What is the intention with this: 'offset.store.method': None, # Get all messages back from beginning ?

Are you trying to disable the offset store? Or reverting it to default?

Also, you have duplicate keys in the librdkafka_config: default.topic.config

jbfuzier commented 7 years ago

Sorry, this was a wrong copy paste from other tests.

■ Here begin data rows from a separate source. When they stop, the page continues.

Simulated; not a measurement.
{"formula": "Ag2CdSnSe3S", "space_group": "Cm", "property": "electronic permittivity and Born charges", "method": {"name": "HSE06 perturbation theory, with the ions held, on the structure from r²SCAN+rVV10", "program": "dft", "known_error": "In our tests of HSE06 on 19 crystals without moments, the electronic permittivity was typically 2% from the measured one, and at worst 35% too low."}, "notes": ["The structure's stability wasn't tested in HSE06.", "The remaining notes are on the crystal's structure and ground state.", "The ground state's two gaps alone don't show whether spin–orbit coupling has inverted the bands.", "r²SCAN+rVV10 puts Cu's and Ag's filled d levels too high, so such a compound's gap is typically 0.6 to 1.1 eV too narrow, and can close."], "caution": "Some of these results are doubtful; see the notes after them.", "structure": {"cell": {"a": 8.291, "b": 8.4, "c": 7.368, "beta": 123.91}, "sites": [["Ag", "4b", 0, 0.2329, 0], ["Cd", "2a", 0.497, 0, 0.4807], ["Sn", "2a", 1.0028, 0, 0.487], ["Se", "2a", 0.6323, 0, 0.2278], ["Se", "4b", 0.1203, 0.2435, 0.7353], ["S", "2a", 0.1244, 0, 0.2531]], "relaxed_in": "r²SCAN+rVV10", "starting_structure": "a calculated one from the Open Quantum Materials Database"}, "values": {"electronic_permittivity": null, "refractive_index": null, "principal_refractive_indices": null, "birefringence": null, "reflectance_below_the_gap": null, "electronic_polarisability_Å3_per_formula_unit": null, "electronic_permittivity_tensor": null, "born_charges_e": null}, "ground_state": {"method": "r²SCAN+rVV10", "program": "dft", "energy_above_hull_meV_per_atom": 18, "magnetic_order": "none"}, "notes_on_the_results": {"notes": ["The numbers that follow are only as calculated, and are too unsure to count as results. The response to a field didn't converge with the k-points of our usual mesh, and no finer one was run.", "Electronic permittivity ε∞, with the ions held: 6.67 along b, and from 6.45 to 6.84 in the plane of a and c, with a mean of 6.65. Well below the gap and above the vibrations, the mean gives a refractive index of 2.579, and the birefringence is 0.074.", "Born charges in e, as means over directions: Ag +1.22, Cd +2.32 (principal values +1.70, +2.62 and +2.65), Sn +2.94, Se1 −1.85 (principal values −2.52, −1.70 and −1.34), Se2 −1.85 (principal values −2.59, −1.69 and −1.28), S −2.16 (principal values −2.99, −1.92 and −1.57).", "Where the gap without exact exchange is narrow or closed, as it is here, HSE06's electronic permittivity can be far off.", "Spin–orbit coupling may invert the bands, and these values, which leave it out, could then be far off."]}, "run_times": {"this_property": ["HSE06 single point (8 atoms, 36 k-points): 1.8 min on 16 vCPUs (AMD EPYC).", "HSE06 DFPT permittivity and Born charges with their ground state (8 atoms, 36 k-points): 19 min on 16 vCPUs (AMD EPYC).", "Together these used 5.6 vCPU-hours."]}}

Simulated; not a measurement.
{"formula": "CmIO5", "space_group": "C2/c", "property": "band gap", "method": {"name": "HSE06, without phonons or spin–orbit coupling, but for the values that name the coupling", "program": "dft", "known_error": "We have no test on such magnets, and in our tests on four magnetic dioxides of actinides HSE06 missed the measured gap by 0.3 eV on average."}, "notes": ["That is with the moments along c, and is only an estimate, since a magnet's band edges may be other states in the two methods.", "Coordinates of k are in the reciprocal axes of the conventional cell.", "The remaining notes are on the crystal's structure and ground state.", "Rough estimates, from structures that learned potentials relaxed, put some other structures of this formula higher, and DFT didn't calculate them.", "Nearly all the compounds of Cm from which the hull is built are copies of like elements' compounds, so a missing competing phase is likelier than usual.", "r²SCAN can choose the wrong magnetic order, or give one to a crystal that really has none."], "values": {"band_gap_eV": 2.85, "gap_type": "indirect", "valence_top_at": "zone-boundary point k = (0, 0, 0.5)", "conduction_bottom_at": "Γ", "least_direct_gap_eV": 2.92, "least_direct_gap_at": "Γ", "band_gap_with_spin_orbit_eV": 2.34}, "structure": {"cell": {"a": 9.01, "b": 6.524, "c": 7.677, "beta": 115.3}, "sites": [["Cm", "4e", 0, 0.4602, 0.25], ["I", "4a", 0, 0, 0], ["O", "4e", 0, 0.0787, 0.25], ["O", "8f", 0.0088, 0.2839, 0.9711], ["O", "8f", 0.2225, 0.0126, 0.6138]], "relaxed_in": "r²SCAN", "starting_structure": "a guess, made by putting other elements into another crystal's structure, with its cell estimated from like compounds, by learned potentials and a fit to DFT's volumes"}, "ground_state": {"method": "r²SCAN", "program": "dft", "energy_above_hull_meV_per_atom": 24, "band_gap_eV": 1.6, "band_gap_with_spin_orbit_eV": 1.08, "magnetic_order": "antiferromagnetic"}, "notes_on_the_results": {"notes": ["The gap with spin–orbit coupling is HSE06's, less the 0.51 eV that the coupling takes from the gap in r²SCAN on this structure."]}, "run_times": {"this_property": ["HSE06 single point with band energies (14 atoms, 45 k-points, bands at 5 k-points, spin-polarised): 5.3 min on 16 vCPUs (Intel Xeon)."]}}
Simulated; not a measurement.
{"formula": "CaSi2O5", "space_group": "C2/c", "property": "relaxed structure and ground state", "method": {"name": "r²SCAN", "program": "VASP 6.6.1", "in_general": "The crystal is relaxed with density functional theory in VASP, a plane-wave PAW code, using r²SCAN, a meta-GGA functional, with spin. DFT starts from a learned potential's guess (PET-MAD or PET-OMat) where that lies near the starting structure, and from the starting structure too where the guess goes far. A few collinear magnetic orders are tried wherever a moment survives, and the relaxation keeps the starting symmetry unless such an order lowers it. All this is at 0 K, for perfectly ordered crystals, without zero-point energy, spin–orbit coupling, a Hubbard U or long-range dispersion forces. VASP gives the energies, forces and stresses, and our own optimiser moves the atoms and the cell, with the stress corrected for the finite cutoff."}, "values": {"volume_Å3_per_atom": 10.04, "density_g_per_cm3": 3.65, "formation_energy_eV_per_atom": -3.116, "cohesive_energy_eV_per_atom": 6.3, "band_gap_eV": 5.85, "least_direct_gap_eV": 6.06, "magnetic_order": "none"}, "structure": {"cell": {"a": 6.354, "b": 8.391, "c": 6.56, "beta": 113.35}, "sites": [["Ca", "4e", 0, 0.3286, 0.25], ["Si", "4a", 0, 0, 0], ["Si", "4e", 0, 0.6858, 0.25], ["O", "4e", 0, 0.0596, 0.25], ["O", "8f", 0.096, 0.2003, 0.6038], ["O", "8f", 0.1975, 0.4333, 0.9132]], "relaxed_in": "r²SCAN", "starting_structure": "a guess that was made from an entry of the Crystallography Open Database, and that a learned potential may have relaxed", "before_relaxation": {"space_group": "C2/c", "cell": {"a": 6.407, "b": 8.484, "c": 6.623, "beta": 113.15}, "sites": [["Ca", "4e", 0, 0.3291, 0.25], ["Si", "4a", 0, 0, 0], ["Si", "4e", 0, 0.686, 0.25], ["O", "4e", 0, 0.0596, 0.25], ["O", "8f", 0.0958, 0.2003, 0.6029], ["O", "8f", 0.1967, 0.4331, 0.9132]]}}, "notes_on_the_results": {"notes": ["Relaxed CaSi₂O₅: space group C2/c, 16 atoms in the primitive cell, 10.04 Å³ per atom, 3.65 g/cm³", "Neighbours: Ca has 9 O (7 at 2.26 to 2.41 and 2 at 3.07 Å) and 1 Si at 3.00 Å [2 more O at 3.36 Å]. Si1 has 6 O (2 at 1.71, 2 at 1.83 and 2 at 1.86 Å) [SiO₆ octahedron]. Si2 has 4 O at 1.63 Å [SiO₄ tetrahedron, angles 104 to 112°]. O1 has 2 Si at 1.71 Å (146° apart) and 1 Ca at 2.26 Å. O2 has 2 Si at 1.63 and 1.83 Å (128° apart) and 2 Ca at 2.37 and 2.41 Å. O3 has 2 Si at 1.63 and 1.86 Å (145° apart) and 2 Ca at 2.38 and 3.07 Å. The shortest Si–Si distance is 3.11 Å and Ca–Ca 3.79 Å.", "Formation energy: −3.116 eV per atom, from fcc Ca (space group Fm-3m), Si (space group Fd-3m) and O₂ molecules.", "Magnetism: no moments survive from a start with parallel spins.", "Band gap (r²SCAN): 5.85 eV, indirect, from a point near k = (0.43, 0.04, −0.19) to Γ. The least direct gap is 6.06 eV, at Γ. Here k is in the reciprocal axes of the conventional cell."]}, "run_times": {"this_calculation": ["The learned potential PET-MAD, first guess at the structure, which DFT may not use (16 atoms): 13 s on 4 vCPUs (AMD EPYC).", "VASP, r²SCAN single point (16 atoms, 36 k-points, spin-polarised, light settings): 94 s on 4 vCPUs (AMD EPYC).", "VASP, r²SCAN single point (16 atoms, 144 k-points): 1.7 min on 16 vCPUs (AMD EPYC).", "The learned potential PET-OMat, finite-difference Hessian to precondition DFT's relaxation (16 atoms): 10 s on 4 vCPUs (AMD EPYC).", "VASP, r²SCAN relaxation (16 atoms, 36 k-points, 2 steps): 85 s on 16 vCPUs (AMD EPYC).", "VASP, r²SCAN single point with band energies (16 atoms, 63 k-points, bands at 158 k-points): 3.6 min on 16 vCPUs (AMD EPYC).", "Together these used 1.9 vCPU-hours."]}}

The proper config (without the 2 errors you noticed) has the exact same behavior.

librdkafka_conf = {
    'bootstrap.kafka': "10.252.18.190:9092",
    'group.id': "kafka",
    'session.timeout.ms': 6000,
    'security.protocol': "sasl_plaintext",
    'sasl.username': "kafka",
    'sasl.password': "password",
    'sasl.mechanisms': "PLAIN",
    'statistics.interval.ms': 10000,
    'enable.partition.eof': False,
    'api.version.request': False,
    'broker.version.fallback': '0.10.0.1',
    'enable.auto.commit': True,
    'auto.commit.interval.ms': 10000,
    'topic.metadata.refresh.interval.ms': 20000,
    'default.topic.config': {
        'auto.offset.reset': 'earliest',
    }
}
StrashkoSergey commented 7 years ago

experiencing same issue. on_assing: allways gets offset== -1001L even if submit was called manually. Also, on_submit is not called when do: consumer.commit(msg, async=False) but get called on consumer.close() and restarting after calling consumer.close() cause same behaviour: on_assing: offset = -1001L

edenhill commented 7 years ago

There is nothing in your logs that looks strange to me.

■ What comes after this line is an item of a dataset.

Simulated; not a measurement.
{"formula": "V4Al5", "space_group": "C2/m", "property": "Bader charges", "method": {"name": "r²SCAN, with Bader's analysis of the density", "program": "our DFT code", "known_error": "In our tests on over 100 crystals, our DFT code's and VASP's mean charges of an element differed by 0.01 e in the median, and by about 0.3 e at most, in perchlorates, where our DFT code's match a calculation with all the electrons."}, "notes": ["Sites are numbered by element in the order of the structure's list, and are given only where an element's atoms differ by 0.05 e or more.", "A Bader charge is not an oxidation state: in a salt it's usually smaller, and in an alloy it also counts how the atoms share the space.", "Our own script averages the atoms' charges, and gives any maximum of the density on a bond between two like atoms of a non-metal or metalloid to those atoms.", "Electrons between the atoms, as in an electride, count as an atom's unless the density has a maximum there.", "The remaining notes are on the crystal's structure and ground state.", "r²SCAN can give a metal moments that are too large, or that the real one lacks, and can choose the wrong order.", "r²SCAN's large moments on V made several metals' volumes over 5% too large in our tests."], "caution": "The crystal's structure or ground state is in some doubt; see the notes after the results.", "structure": {"cell": {"a": 9.504, "b": 3.36, "c": 8.817, "beta": 109.51}, "sites": [["V", "4i", 0.0113, 0, 0.3366], ["V", "4i", 0.3475, 0, 0.7787], ["Al", "2a", 0, 0, 0], ["Al", "4i", 0.3306, 0, 0.1211], ["Al", "4i", 0.3318, 0, 0.4388]], "relaxed_in": "r²SCAN", "starting_structure": "a calculated one from the Alexandria database"}, "values": {"mean_charges_e": {"V": 0.08, "Al": -0.06}, "charges_of_unlike_sites_e": {"Al1": -0.15, "Al2": -0.08, "Al3": 0.0}, "mean_basin_volumes_Å3": {"V": 14.3, "Al": 15.1}}, "ground_state": {"method": "r²SCAN", "program": "our DFT code", "energy_above_hull_meV_per_atom": 36, "magnetic_order": "antiferromagnetic"}, "notes_on_the_results": {"notes": ["The remaining notes are on the crystal's structure and ground state.", "Against the structure on which the magnetic orders were first compared, the lowest one's relaxation strains the crystal by up to 2.7% and shifts atoms by up to 0.08 Å."]}, "run_times": {"this_property": ["Our DFT code, r²SCAN single point with Bader charges (18 atoms, 360 k-points, spin-polarised): 2.6 min on 16 vCPUs (Intel Xeon)."]}}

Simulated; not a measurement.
{"formula": "SrSnO3", "space_group": "I4/mcm", "property": "core-level binding energy in X-ray photoemission", "of": {"line": "O 1s"}, "method": {"name": "HSE06 without the valence electrons' spin–orbit coupling, with a core electron taken out of one atom in a supercell of 80 atoms, and the valence electrons relaxed (ΔSCF)", "program": "dft", "known_error": "In our tests without moments, this calculation in HSE06 missed 25 measured lines of B to Ti by 0.45 eV on average, mostly on the low side."}, "notes": ["The hole leaves the supercell charged. The DFT code adds 0.52 eV for its periodic images, with the electrons' permittivity of 3.9 to 4.0 that it gives in r²SCAN.", "Counted from the valence band's top, an energy tells as much of that top as of the atom's charge, and a spectrum that is counted from the Fermi level would lie higher.", "The sites of O are numbered as the structure lists them, and a value without a site is the mean over its atoms.", "The energies are the calculation's own, with no measured line to set their scale. In the supercell, the DFT code's search for a lower state of the electrons was off. Satellites, vibrations and surfaces are left out.", "The remaining notes are on the crystal's structure and ground state.", "A real form can lie above another if it is made at high pressure or temperature. DFT can also misrank two forms, as r²SCAN puts rutile above anatase, and hcp Co above bcc.", "The gap in r²SCAN is typically 20 to 30% too narrow, by our tests."], "structure": {"cell": {"a": 5.675, "c": 8.225}, "sites": [["Sr", "4b", 0, 0.5, 0.25], ["Sn", "4c", 0, 0, 0], ["O", "4a", 0, 0, 0.25], ["O", "8h", 0.1979, 0.6979, 0]], "relaxed_in": "r²SCAN", "starting_structure": "a calculated one from the Materials Project"}, "values": {"binding_energy_from_the_valence_band_top_eV": 526.41, "binding_energy_from_the_valence_band_top_by_site_eV": {"O1": 526.44, "O2": 526.39}, "counted_from": "the valence band's top"}, "ground_state": {"method": "r²SCAN", "program": "dft", "energy_above_hull_meV_per_atom": 7, "magnetic_order": "none"}, "notes_on_the_results": {"notes": ["The same calculation in plain r²SCAN gives a mean of 527.88 eV. Part of that difference is the core's own, and alike in all of the element's crystals.", "The remaining notes are on the crystal's structure and ground state.", "The crystal lies 7 meV per atom above another structure of this formula, a measured one (COD 9014162) in space group Pnma."]}, "run_times": {"this_property": ["HSE06 single point (10 atoms, 32 k-points): 5 s on 16 vCPUs (AMD EPYC).", "r²SCAN DFPT permittivity and Born charges with their ground state (10 atoms, 5×5×5 k-mesh, 5×5×5 k-mesh for the density and further k-points of its own for the field's response): 6 s on 16 vCPUs (AMD EPYC).", "pydefect, image-charge correction: 1 s on 4 vCPUs (AMD EPYC).", "HSE06 ΔSCF core-level binding energy from a ground state and a spin-polarised core-hole run, 2 runs (80 atoms, 4 k-points): 6.3 to 29 min each on 32 vCPUs (AMD EPYC).", "r²SCAN single point (10 atoms, 32 k-points): 3 s on 4 vCPUs (AMD EPYC).", "r²SCAN ΔSCF core-level binding energy from a ground state and a spin-polarised core-hole run, 2 runs (80 atoms, 4 k-points): 34 s to 2.1 min each on 16 vCPUs.", "Together these used 19 vCPU-hours."]}}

on_assign is called before committed offsets are fetched from the broker (to allow the application to use its own offsets instead), that's why all partitions have offset -1001 (which is the INVALID/unassigned/default offset constant). That is to say: the offsets are not relevant in on_assign, unless you update the offsets yourself and call assign() explicitly from on_assign.

position() reports the current fetch position, but the fetcher has not yet been started in on_assign since assign() hasn't been called yet: assign() will be called automatically when on_assign/on_revoke returns unless the application calls assign() from those callbacks.

sync commits with commit(async=False) will not trigger the on_commit callback, only automatic and async commits will do that (since that's the only way to find out the commit results).

StrashkoSergey commented 7 years ago

@edenhill thanks for your response. I got it working.

jbfuzier commented 7 years ago

thanks for the explanation

ParkerHao commented 7 years ago

@edenhill I have a related question: will auto.commit handle the case when consumer.close() is called? In other words, do we need manual on_revoke handlers if we are using auto commit?

Thanks advanced!

edenhill commented 7 years ago

@ParkerHao final offsets will be committed automatically on close() regardless of on_revoke.

madtimber commented 4 years ago

on_assign is called before committed offsets are fetched from the broker (to allow the application to use its own offsets instead), that's why all partitions have offset -1001 (which is the INVALID/unassigned/default offset constant). That is to say: the offsets are not relevant in on_assign, unless you update the offsets yourself and call assign() explicitly from on_assign.

position() reports the current fetch position, but the fetcher has not yet been started in on_assign since assign() hasn't been called yet: assign() will be called automatically when on_assign/on_revoke returns unless the application calls assign() from those callbacks.

This would be AMAZING to have in the documentation for on_assign. I've been banging my head against a wall wondering why a callback named on_assign wasn't giving me all the details about the partitions the consumer was assigned to.

Is there a "lifecycle" diagram for a Consumer (and Producer for that matter) we could reference?

When in the lifecycle of a consumer is the earliest possible chance to know which offset of a partition the consumer will start at?